Joan Houlihan |
Grief Between and Beyond in Joan Houlihan’s new book Shadow-feast
article
by Michael Steffen
Time
came in and stranded us here,
writes Joan Houlihan in the third poem of her new book, Shadow-feast,
after the Japanese Kage-zen, “a repast…offered to the spirit of
the absent one loved.” The poems chronicle the mourner’s (Hers,
section one) reflections of the dying and death of her husband; the
empathetic raising of the husband’s replies (His,
section two); and (Theirs,
section three) a sequence driven by third-person narrative being
resolved intermittently back into the voice of the mourning wife.
Death,
a dying of one, isolates the couple (as love had in their beginning).
At some point between, we are all social, generally involved in the
community, with our families, helping us shield the exhaustion of I
and thou. Yet lines from the book remind us of the peculiar
solidarity and isolation of a couple’s union. It reminds us of Adam
and Eve dressing themselves as God calls to them in the garden:
We
creaked open, listening. The past stacked high on us,
Day
looked into us. Clarity without remedy… [page 5]
The
meditations bring us vivid awareness of the body as fragile medium of
our affectionate bonds, our “MORTAR”, the composition of the word
metamorphosing through Houlihan to its definition in time as
“mortification,” our sensual undoing, the dissolution of the
mortar itself. The double-jeopardy of possession through memory and
utter loss of physical rapport enjoins upon the mourner in her wake
the dire need to say, to write, to illustrate, to parallel, somehow
to capture and hold this slipping away, through metaphor—“a
sprung chest”—as the cry, perhaps in echoes of Paul McCartney, to
let it be is uttered in turn with poignant lyricism:
Like
a sprung chest, a body opens,
empties
itself at the last.
Let
it be lost. Let it pass.
Where
you are, you went alone
as
cloud huddled cloud, muscled and blown. [page 7]
A
more traditional line on death has leaned toward the generalized
consolation that we are bound by our mortality. Though it comes to us
in thousands of forms, death is all one. It eradicates the prison of
self and mundane suffering of corporal existence. The worst that we
face may be the best we have coming. Like the first encounter with
love, death is dreadful in anticipation.
Yet
Houlihan seeks out the particular in these meditations. Behind the
curtains, half of the labor of grief is dissolution.
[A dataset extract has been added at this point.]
Neural-network predictions for real and hypothetical materials (not first-principles results):

1. BeB₂N₂ in R3̄m, no. 166, temperature: 300: ML-r2SCAN+rVV10 directionally averaged lattice thermal conductivity κl at 300 K for a monoisotopic composition (Peierls–Boltzmann equation, r2SCAN) 125 W/(m K)
2. Mn3CdTc2I12 in P-1, (001) surface: ML-r2SCAN meta-GGA ionization potential 5.82 eV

We are bound to
it, by remembrance and imagination, as we are denied the physical
comforts of and hand’s reach for the other. We are scrutinized of
their hold on us, intricate and elaborate as we conceive the world of
the dead to be.
WHAT
DOES YOUR SEEING WANT?
Your
scrunched eye seizes, sizes
me
up: pulley-roped palliatives, craft and lies.
Washing
my hands in the back, I wonder:
What’s
a good death?
Of
course you held on and I held onto you.
We
had married ourselves to a trance.
The
poet’s question—What’s a good death?—perhaps reminds the
reader of a memorable exchange in the ancient world between the
Lydian King Croesus and the Greek philosopher Solon. Croesus at the
height of his vast wealth and glory rhetorically and somewhat
arrogantly asked the philosopher if he (Croesus) were not a blessed
man. Solon replied it was necessary to wait until somebody’s death
to determine whether they were blessed or not. What’s a good death?
Suffering
helps the dying let go. A friend once told me this. Suffering the
dying should help the attendant let go. Processing and deflection
happen through writing, in the dual work of preserving an image in
its reproduction while gaining perspective on the thing through its
image as it is transformed into a work.
The
book, Shadow-feast,
we have noted, is presented in three dramatic parts, two monologues,
Hers,
His,
and a sort of post script, Theirs.
It’s a work of expressions from imagination—biographically
referential howsoever. This organization and representation lend
remove to the poems, allow us to read them as we might view or read a
play. It also sets the book in perspective as literary genre, with
Rilke’s wonderful poem on assisting the dying “Washing the
Corpse,” or Faulkner’s streaming dramatic novel As
I Lay Dying.
At
the moment of the passing in Shadow-feast,
the point of view quietly shifts into third-person narrative:
STILL
HEARD in her head. They burn what’s left.
And
then he is there again…
…She
served him as mother, as wife,
forced
to bear up his frame… [page 20]
Death
brings us to humanity in its most generic epiphany, where we all go,
and upholds the general inclusive voice of fiction (and also of
religion) to speak from one, masked in others, characters, historical
or fancied, to the many, forming a unity of identity and cause. It
may help to alleviate the mourner of an individual sense of
responsibility or guilt for the deceased who has suffered no more
than the extremity of his or her human condition. We all must.
Though, as the Song
of Songs
reminds us, Many
waters cannot drown love.
The
second section, His,
attests to the powers of empathy which we are privy to any time we
read good fiction. There is, of course, both a reason and a myth to
why Poetry is not stacked in the Fiction section of libraries. In
Poetry there are claims to a rudimentary or primary hold on some
perception of “facts” about the imagination in the way of mimetic
or onomatopoetic speech, prosodic attention, as well as social
anticipation, which oddly sorts poetry off as being more genuine,
maybe in the way of personal essays, than short stories, novels or
drama. Some major critics like Paul de Man writing on Proust or T.S.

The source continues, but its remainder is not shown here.